Reputation: 1273
I feel like I'm very close to a solution here but can't seem to figure out why I'm not getting any result. I have an html page and I'm trying to parse out some IDs from it. I'm 99% certain my regex code is right, but for some reason I'm not getting any output.
In the html source, there are many ids that are wrapped with text like: /boardgame/9999/asdf. My regex code should pull out the /9999/ bit, but I can't figure out why it's just returning the same input html character string that I put in.
library(RCurl)
library(XML)
url <- sprintf("https://boardgamegeek.com/browse/boardgame/page/1")
html <- getURL(url, followlocation = TRUE)
id.parse <- sub("boardgame(.*?)[a-z]", "\\1", html)
Any thoughts?
Upvotes: 0
Views: 35
Reputation: 1975
I think your pattern was not accurate. In this case, you were picking up also other words, starting with "boardgames,". This should work for one single ID.
id.pos <- regexpr("boardgame/[[:digit:]]{3,10}/[a-z]", html)
my.id <- substr(html, id.pos, id.pos + attributes(id.pos)$match.length)
gsub("(^[[:alpha:]]*/)|(/[[:alpha:]]*$)", "", my.id)
In my hands, it returns:
[1] "226501"
Also, I found many IDs in this html page. To catch them all in one list, you could do as follows.

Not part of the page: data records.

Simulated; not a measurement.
{"series": "Ru(CH2CHCHCH2)(PhEt)* → Ru(PhEt)* + CH2CHCHCH2* (PhEt is ethylbenzene, C8H10) on Ru(0001)", "what_changes": "the layer that covers the face", "about": "These values are gathered from the members' own records, and the series may have further members that aren't given here. A pair of members is compared in the methods that have both. The methods disagree on it if two put it in opposite orders, each by more than any stated margin, and it's otherwise too close to tell if one is within that margin. Signs are counted likewise. A percentage is null where the mean size is within the margin. Agreement between methods doesn't show that they're right.", "quantities": [{"quantity": "the top above the free molecule, in eV", "methods_and_checks": ["Plane-wave PAW DFT. rev-vdW-DF2 made the structures and vibrations, from starts that learned potentials proposed, and r²SCAN+rVV10, optB88-vdW and RPBE are single points on those structures. optB88-vdW is close kin to rev-vdW-DF2, so their agreement shows little. RPBE has no dispersion, so it binds large fragments too weakly, to the slab and to each other. A star marks what is adsorbed. Energies are electronic, with no zero-point energy unless they say so. PET-MAD ran with D3 dispersion. A covered cell keeps its whole layer, and no barrier to getting through that is counted. Against 15 barriers of small molecules on Ru, Rh, Ir and NiAl, derived from measurements (three are those of functionals that match molecular beams, one of them RPBE), the mean absolute error was 0.41 eV (46% of the mean size) in rev-vdW-DF2, 0.50 (55%) in r²SCAN+rVV10, 0.35 (39%) in optB88-vdW and 0.16 (18%) in RPBE. On average rev-vdW-DF2 put the 7 from the gas 0.56 eV (77%) too low, the 5 splittings on the surface 0.29 eV (31%) too low and the 3 recombinations 0.28 eV (22%) too high. In rev-vdW-DF2, 29 differences between them of over 0.2 eV (0.87 on average) were 58% off, and 86% had the right sign. So rev-vdW-DF2 missed our pass mark (0.2 eV and 25%, with differences under 50% off and 85% right in sign). RPBE met it. Trends between faces are barely tested. No measured case had a halogen, a precursor or a large ligand, or was on Mo or a silicide. That check is of clean faces. Among spectators only two values were checked, water's binding among O on Ru and CO's barrier to burning among O on Rh (with 0.44 of a layer, against the measured 0.5), and the mean absolute error was 0.18 eV (20% of the mean size) in rev-vdW-DF2, 0.33 (37%) in r²SCAN+rVV10, 0.18 (21%) in optB88-vdW and 0.27 (30%) in RPBE. These are too few for a pass."], "members": [{"member": "none", "rev-vdW-DF2": -2.87, "r²SCAN+rVV10": -3.45, "optB88-vdW": -2.66, "RPBE": 0.46}, {"member": "PhEt*, 1 in the cell, or 0.6 a nm² (PhEt is ethylbenzene, C8H10)", "rev-vdW-DF2": -2.27, "r²SCAN+rVV10": -2.75, "optB88-vdW": -2.29, "RPBE": 0.76}, {"member": "H*, 12 in the cell, or 7.5 a nm²", "note": "Its own record lists doubts.", "rev-vdW-DF2": -2.11, "r²SCAN+rVV10": -2.59, "optB88-vdW": -2.0, "RPBE": 1.09}, {"member": "H*, 16 in the cell, or 10.1 a nm²", "note": "The saddle's mode hardly changes the reacting Ru–C distance, so it's mainly another motion, such as a turn, a slide or an approach to the slab. Its own record lists doubts.", "rev-vdW-DF2": -1.11, "r²SCAN+rVV10": -1.45, "optB88-vdW": -1.25, "RPBE": 1.6}], "agreement": {"margin": 0.05, "all methods but RPBE": {"on_each_member's_sign": {"agree": 4, "disagree": 0}, "on_each_pair's_order": {"agree": 6, "disagree": 0}}, "all methods": {"on_each_member's_sign": {"agree": 0, "disagree": 4}, "on_each_pair's_order": {"agree": 6, "disagree": 0}}, "r²SCAN+rVV10 against rev-vdW-DF2": {"on_each_member's_sign": {"agree": 4, "disagree": 0}, "on_each_pair's_order": {"agree": 6, "disagree": 0}, "mean_difference": -0.47, "mean_absolute_difference_as_percent_of_the_mean_size": 22.5, "mean_absolute_difference_in_changes_between_members_as_percent_of_their_mean_size": 13.2}, "optB88-vdW against rev-vdW-DF2": {"on_each_member's_sign": {"agree": 4, "disagree": 0}, "on_each_pair's_order": {"agree": 6, "disagree": 0}, "mean_difference": 0.04, "mean_absolute_difference_as_percent_of_the_mean_size": 5.7, "mean_absolute_difference_in_changes_between_members_as_percent_of_their_mean_size": 21.7}, "RPBE against rev-vdW-DF2": {"on_each_member's_sign": {"agree": 0, "disagree": 4}, "on_each_pair's_order": {"agree": 6, "disagree": 0}, "mean_difference": 3.07, "mean_absolute_difference_as_percent_of_the_mean_size": 146.8, "mean_absolute_difference_in_changes_between_members_as_percent_of_their_mean_size": 37.3}}}]}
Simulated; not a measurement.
{"formula": "Tl3BiPu2S6", "space_group": "C2/m", "property": "effective masses", "method": {"name": "r²SCAN+rVV10 without spin–orbit coupling or phonons, as the bare bands' conductivity masses, averaged over each edge's carriers at 300 K", "program": "The DFT code and BoltzTraP2 26.3.1"}, "notes": ["A carrier's mass is the harmonic mean over directions.", "The distance to the next band is the least at one k-point, among the states within 0.1 eV of the edge.", "The moments are held in their order, which a real crystal may have lost at 300 K. Another order, even of nearly the same energy, can halve or double a heavy mass.", "In reality an actinide's 5f bands are much changed by spin–orbit coupling and by correlation, which are left out, so the figures for any edge that is made of them are only a rough guide.", "The remaining notes are on the crystal's structure and ground state.", "A partly filled 5f shell has several states in r²SCAN, and a calculation can end in one that is up to 0.1 eV per atom above the lowest, with another gap and another ranking of the magnetic orders.", "r²SCAN puts the filled 5f levels of plutonium too high and the empty ones too low, so the real gap may be much wider than r²SCAN's.", "The ground state's two gaps alone don't show whether spin–orbit coupling has inverted the bands.", "With spin–orbit coupling a gap in r²SCAN+rVV10 is usually too narrow, unless the bands are inverted, so it needn't be nearer the real one than the gap without.", "r²SCAN+rVV10 can choose the wrong magnetic order, or give one to a crystal that really has none."], "caution": "Some of these results are doubtful; see the notes after them.", "structure": {"cell": {"a": 7.077, "b": 12.419, "c": 7.733, "beta": 108.12}, "sites": [["Tl", "2a", 0, 0, 0], ["Tl", "4g", 0, 0.3329, 0], ["Bi", "2d", 0, 0.5, 0.5], ["Pu", "4h", 0, 0.1665, 0.5], ["S", "4i", 0.2306, 0, 0.7057], ["S", "8j", 0.2367, 0.3323, 0.7046]], "relaxed_in": "r²SCAN+rVV10", "starting_structure": "a calculated one from the Alexandria database"}, "values": {"electron_mass_mₑ": 9.1, "electron_masses_by_direction_mₑ": {"at 3° from a": 4.1, "at 3° from the normal to the ab plane": 22, "along b": 27}, "electron_density_of_states_mass_mₑ": 7.3, "effective_density_of_conduction_states_at_300_K_per_cm3": 4.9e+20, "distance_to_the_next_conduction_band_of_its_spin_eV": 0.03, "hole_mass_mₑ": 19, "hole_masses_by_direction_mₑ": {"at 5° from the normal to the bc plane": 9.8, "along b": 34, "at 5° from c": 40}, "hole_density_of_states_mass_mₑ": 9.8, "effective_density_of_valence_states_at_300_K_per_cm3": 7.7e+20, "distance_to_the_next_valence_band_of_its_spin_eV": 0.0}, "ground_state": {"method": "r²SCAN+rVV10", "program": "dft", "energy_above_hull_meV_per_atom": 0, "magnetic_order": "antiferromagnetic"}, "notes_on_the_results": {"notes": ["Spin–orbit coupling, which is left out, takes much of r²SCAN+rVV10's gap, so the real masses may be far from these, and even several times lighter.", "The gap of these bands, 0.77 eV, is well under HSE06's, 1.83, so their edges may be other states than the real ones, or have other shapes.", "The magnetic cell is twice as large as the crystal's primitive cell. That folds the bands, so the next band can be the same one, brought from another wavevector.", "A check of the slopes at some points suggests that the interpolation makes the holes about 10% too heavy.", "The remaining notes are on the crystal's structure and ground state.", "The ground state's moments on plutonium are the spins alone, without the orbital moments that spin–orbit coupling brings. The real moments on plutonium, and their order, may be quite different, or they may vanish."], "on_the_method": {"known_error": "We have no test on magnets or on bands as narrow as its electrons' and holes', whose masses depend strongly on the functional, and whose real carriers often hop as small polarons."}}, "run_times": {"this_property": ["r²SCAN+rVV10 single point with band energies, 5 runs (24 atoms, 80 k-points, spin-polarised): from 66 s (bands at 30 k-points) to 6.2 min (bands at 320 k-points) on 16 vCPUs, summing to 21 min.", "BoltzTraP2, band interpolation and Boltzmann transport (24 atoms, 20 bands, 457 irreducible k-points): 6 s on 4 vCPUs (AMD EPYC).", "Together these used 5.7 vCPU-hours."]}}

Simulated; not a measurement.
{"formula": "CeIrI", "space_group": "P-3m1", "property": "orbital make-up of the electronic states", "method": {"name": "r²SCAN+rVV10, with Löwdin's projections of the states", "program": "our DFT code", "known_error": "In our tests on 61 crystals, our DFT code and VASP agreed within 0.05 eV on a centre and 1 point on a share nine times in ten, but another choice of orbitals often changes a share by 10 to 60% of itself, and typically moves a centre by 0.1 eV, or by 0.3 for an early metal's d and 0.7 for a metal's p."}, "notes": ["Our DFT code projects the states on free atoms' orbitals, made orthogonal by Löwdin's method, and our own script averages over energy, so counts and shares are approximate.", "A shell's centre is the mean energy of the middle 80% of its filled states, over all its element's atoms, and its marks are the means around their 10% and 90% points. Its count includes its share of the bonds, so a formally empty shell has one too.", "Energies are from the Fermi level, and states are counted down to −12 eV, or −17 for Ce 5d and I 5p. A shell may have gaps between its marks, so its centre is a mean and needn't be a level. Weight in a distant band can pull a mark far out, and the centre too.", "Densities of states are of both spins, and are converged to about 5%, except beside narrow peaks and in dips. Those at the Fermi level are averaged over about 0.1 eV, so beside a steep edge they take in its tail.", "The rest of the states lies in shells that aren't named, such as most elements' outer s, or in no orbital, as between the atoms. Most metals' empty p shells aren't projected on, so their neighbours' counts and shares take in part of that weight.", "The d shell of Ce is wide enough to take in part of the neighbours' states, so its weight in the filled states and at the Fermi level can be too high.", "These states are calculated without spin–orbit coupling, which would split Ce 4f, I 5p and Ir 5d.", "The remaining notes are on the crystal's structure and ground state.", "r²SCAN leaves the 4f electron of trivalent Ce at the Fermi level, which can make an insulator a metal. A partly filled 4f shell has several states in r²SCAN, and a calculation can end in one that is up to 0.1 eV per atom above the lowest.", "Without a U, r²SCAN+rVV10 can turn an insulating oxide or halide with moments into a metal.", "r²SCAN+rVV10 can give a metal moments that are too large, or that the real one lacks, and can choose the wrong order."], "caution": "The crystal's structure or ground state is in some doubt; see the notes after the results.", "structure": {"cell": {"a": 4.338, "c": 11.415}, "sites": [["Ce", "2c", 0, 0, 0.1644], ["Ir", "2d", "1/3", "2/3", 0.0036], ["I", "2d", "1/3", "2/3", 0.6479]], "relaxed_in": "r²SCAN+rVV10", "starting_structure": "a calculated one, made by putting other elements into a structure from the Materials Project or the Crystallography Open Database and relaxing it with the learned potential PET-OMat"}, "values": {"filled_shells": {"Ce 5d": {"electrons_per_atom": 1.9, "centre_eV": -3.27, "lower_mark_eV": null, "upper_mark_eV": -1.1}, "Ce 4f": {"electrons_per_atom": 1.2, "centre_eV": -0.37, "lower_mark_eV": -2.3, "upper_mark_eV": -0.1}, "Ir 5d": {"electrons_per_atom": 8.0, "centre_eV": -3.0, "lower_mark_eV": -5.0, "upper_mark_eV": -0.8}, "I 5p": {"electrons_per_atom": 5.2, "centre_eV": -3.54, "lower_mark_eV": -4.5, "upper_mark_eV": -2.5}}, "states_at_the_fermi_level_per_eV_per_atom": 0.38, "mean_states_per_eV_per_atom_in_ranges_from_the_fermi_level": {"−1.5 to 0 eV": 0.71, "−0.3 to 0 eV": 1.11, "0 to 0.3 eV": 0.17, "0 to 1.5 eV": 1.46}, "shares_at_the_fermi_level_percent": {"Ce 4f": 71, "Ir 5d": 13, "Ce 5d": 9, "I 5p": 2, "the rest": 4}, "states_at_the_fermi_level_per_eV_per_atom_of_its_element": {"Ce 5d": 0.1, "Ce 4f": 0.8, "Ir 5d": 0.15, "I 5p": 0.026}}, "ground_state": {"method": "r²SCAN+rVV10", "program": "our DFT code", "energy_above_hull_meV_per_atom": 18, "magnetic_order": "antiferromagnetic", "kind_of_order_is_decided_in_this_method": false}, "notes_on_the_results": {"notes": ["Part of Ce 5d lies far down, among the s bands, which pull its lower mark down to −6.5 eV, so that isn't given as a value.", "Within 1.5 eV of the Fermi level the density of states, per eV and atom and averaged over about 0.1 eV, is highest (4.16) at the upper end of that range. Within 1.5 eV of the Fermi level it is lowest (0.14) at +0.25 eV.", "The remaining notes are on the crystal's structure and ground state.", "The magnetic order is undecided, since the states that were compared may fill their orbitals differently.", "Spin–orbit coupling takes the ground state's density of states at the Fermi level from 0.38 to 0.59 per eV per atom. So large a change may come from a sharp peak, and is then unreliable."]}, "run_times": {"this_property": ["Our DFT code, r²SCAN+rVV10 single point with density of states (12 atoms, 300 k-points, 972-point k-mesh for the density of states, spin-polarised): 57 s on 16 vCPUs (AMD EPYC)."]}}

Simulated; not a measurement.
{"formula": "Rb3Na2ZnF9", "space_group": "P-3m1", "property": "relaxed structure and formation energy", "method": {"name": "r²SCAN", "program": "dft", "known_error": "On oxides and halides in our tests, it missed measured formation enthalpies by 0.07 eV per atom and volumes by 1% on average. Its competing phases and elements may have used any of our builds. Put on one zero, their energies agreed within 0.13 meV per atom in nine of ten, but about one magnetic run in fifty ended in another state."}, "notes": ["A learned potential took the relaxation's first steps, and DFT finished it. No distortion of lower symmetry was looked for, except any that an order of spins or orbitals brings, so the crystal may be unstable against one.", "The hull is built from a list of measured and predicted phases of these elements, in the same method. Most of those were relaxed by a learned potential and then loosely by DFT, which in a few left the potential's cell as it was.", "The states at the Fermi level are averaged over about 0.1 eV.", "A label such as Rb1 counts that element's sites, in the structure's order.", "The formation energy is relative to bcc Rb, bcc Na, hcp Zn and F₂ molecules.", "Our list of phases has no other structure of this formula, so none was compared.", "Without a U, r²SCAN can turn an insulating oxide or halide with moments into a metal.", "r²SCAN can give a metal moments that are too large, or that the real one lacks, and can choose the wrong order."], "caution": "Some of these results are doubtful; see the notes after them.", "values": {"formation_energy_eV_per_atom": -2.534, "energy_above_hull_meV_per_atom": 34, "cohesive_energy_eV_per_atom": 3.45, "band_gap_eV": 0.0, "states_at_fermi_level_per_eV_per_atom": 0.85, "unenhanced_sommerfeld_coefficient_mJ_per_K2_per_mol_of_atoms": 1.99, "density_g_per_cm3": 3.88, "volume_Å3_per_atom": 15.38, "magnetic_order": "ferromagnetic", "kind_of_order_is_decided_in_this_method": true, "net_moment_μB_per_formula_unit": 2.0, "dimensions_of_bonding": 3, "is_polar": false, "nearest_neighbours_Å": {"Zn–F": 1.92, "Na–F": 2.21, "Rb–F": 2.95}, "neighbours": {"Rb1": "12 F (6 at 2.98 and 6 at 3.09 Å) [RbF₁₂ cuboctahedron]", "Rb2": "12 F (3 at 2.95, 6 at 2.99 and 3 at 3.08 Å) [RbF₁₂ cuboctahedron]", "Na": "6 F (3 at 2.21 and 3 at 2.26 Å) [NaF₆ octahedron, angles 85 to 92°]", "Zn": "6 F at 1.92 Å [ZnF₆ octahedron]", "F1": "2 Na at 2.21 Å (180° apart) and 4 Rb (2 at 2.95 and 2 at 2.98 Å)", "F2": "1 Zn at 1.92 Å, 1 Na at 2.26 Å and 4 Rb (2 at 2.99, 1 at 3.08 and 1 at 3.09 Å)"}, "shortest_distances_of_other_pairs_Å": {"Rb–Na": 3.59, "Rb–Zn": 3.7}, "lowest_mixture_of_other_formulas": [{"formula": "Rb2NaZnF6", "space_group": "Fm-3m", "share_of_atoms": 0.667, "formation_energy_eV_per_atom": -2.651, "structure_is_from": "Alexandria"}, {"formula": "RbF2", "space_group": "I4/mmm", "share_of_atoms": 0.2, "formation_energy_eV_per_atom": -2.038, "structure_is_from": "Alexandria"}, {"formula": "NaF", "space_group": "Fm-3m", "share_of_atoms": 0.133, "formation_energy_eV_per_atom": -2.951, "structure_is_from": "the Materials Project"}], "energy_above_that_mixture_meV_per_atom": 34}, "structure": {"cell": {"a": 5.954, "c": 7.513}, "sites": [["Rb", "1a", 0, 0, 0], ["Rb", "2d", "1/3", "2/3", 0.3195], ["Na", "2d", "1/3", "2/3", 0.8161], ["Zn", "1b", 0, 0, 0.5], ["F", "3e", 0.5, 0, 0], ["F", "6i", 0.1527, 0.8473, 0.6465]], "relaxed_in": "r²SCAN", "before_relaxation": {"source": "a calculated one from the Alexandria database", "space_group": "P-3m1", "cell": {"a": 6.11, "c": 7.647}, "sites": [["Rb", "1a", 0, 0, 0], ["Rb", "2d", "1/3", "2/3", 0.3219], ["Na", "2d", "1/3", "2/3", 0.8163], ["Zn", "1b", 0, 0, 0.5], ["F", "3e", 0.5, 0, 0], ["F", "6i", 0.1525, 0.8475, 0.6483]]}}, "notes_on_the_results": {"notes": ["Through its 6 F, Na shares corners with 3 Na (Na–F–Na 180°) and 3 Zn. Through its 6 F, Zn shares corners with 6 Na. That count leaves out Rb.", "The Zn ions lie on a symmetry axis and, by a rough count from the net moment, may have their d level partly filled. Uniform strains that split it led to no clearly lower state, but no run started from a Jahn–Teller distortion that alternates from ion to ion. So r²SCAN could have missed a gap that needs such a distortion, or an order of the orbitals or charges.", "Its Fermi level lies about 0.2 eV below a gap of about 7.1 eV, with 2 holes between them for every 15 atoms."]}, "run_times": {"relaxation_and_ground_state": ["The learned potential PET-MAD, first guess at the structure, which DFT may not use (15 atoms): 8 s on 4 vCPUs (AMD EPYC).", "r²SCAN single point, 4 runs (15 atoms): from 7 s (48 k-points, spin-polarised) to 17 s (100 k-points, spin-polarised, light settings) on 4 vCPUs, summing to 49 s.", "r²SCAN single point, 9 runs (spin-polarised): from 4 s (15 atoms, 100 k-points, light settings) to 2.2 min (60 atoms, 60 k-points, light settings) on 16 vCPUs, summing to 4.3 min.", "r²SCAN relaxation, 2 runs (spin-polarised): 17 s (15 atoms, 240 k-points, 5 steps) and 1.8 min (30 atoms, 80 k-points, 7 steps) on 16 vCPUs (Intel Xeon).", "r²SCAN single point with band energies, 2 runs (15 atoms, 525 k-points, spin-polarised): 19 s (bands at 117 k-points) and 21 s (bands at 13 k-points) on 16 vCPUs.", "Together these used 1.9 vCPU-hours."]}}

url <- sprintf("https://boardgamegeek.com/browse/boardgame/page/1")
html <- getURL(url, followlocation = TRUE)
id.list <- list()
while (regexpr("boardgame/[[:digit:]]{3,10}/[a-z]", html) > 0) {
id.pos <- regexpr("boardgame/[[:digit:]]{3,10}/[a-z]", html)
my.id <- substr(html, id.pos, id.pos + attributes(id.pos)$match.length)
id.list[[(length(id.list) + 1)]] <- gsub("(^[[:alpha:]]*/)|(/[[:alpha:]]*$)", "", my.id)
html <- substr(html, (id.pos + attributes(id.pos)$match.length), nchar(html))
}
id.list
Upvotes: 1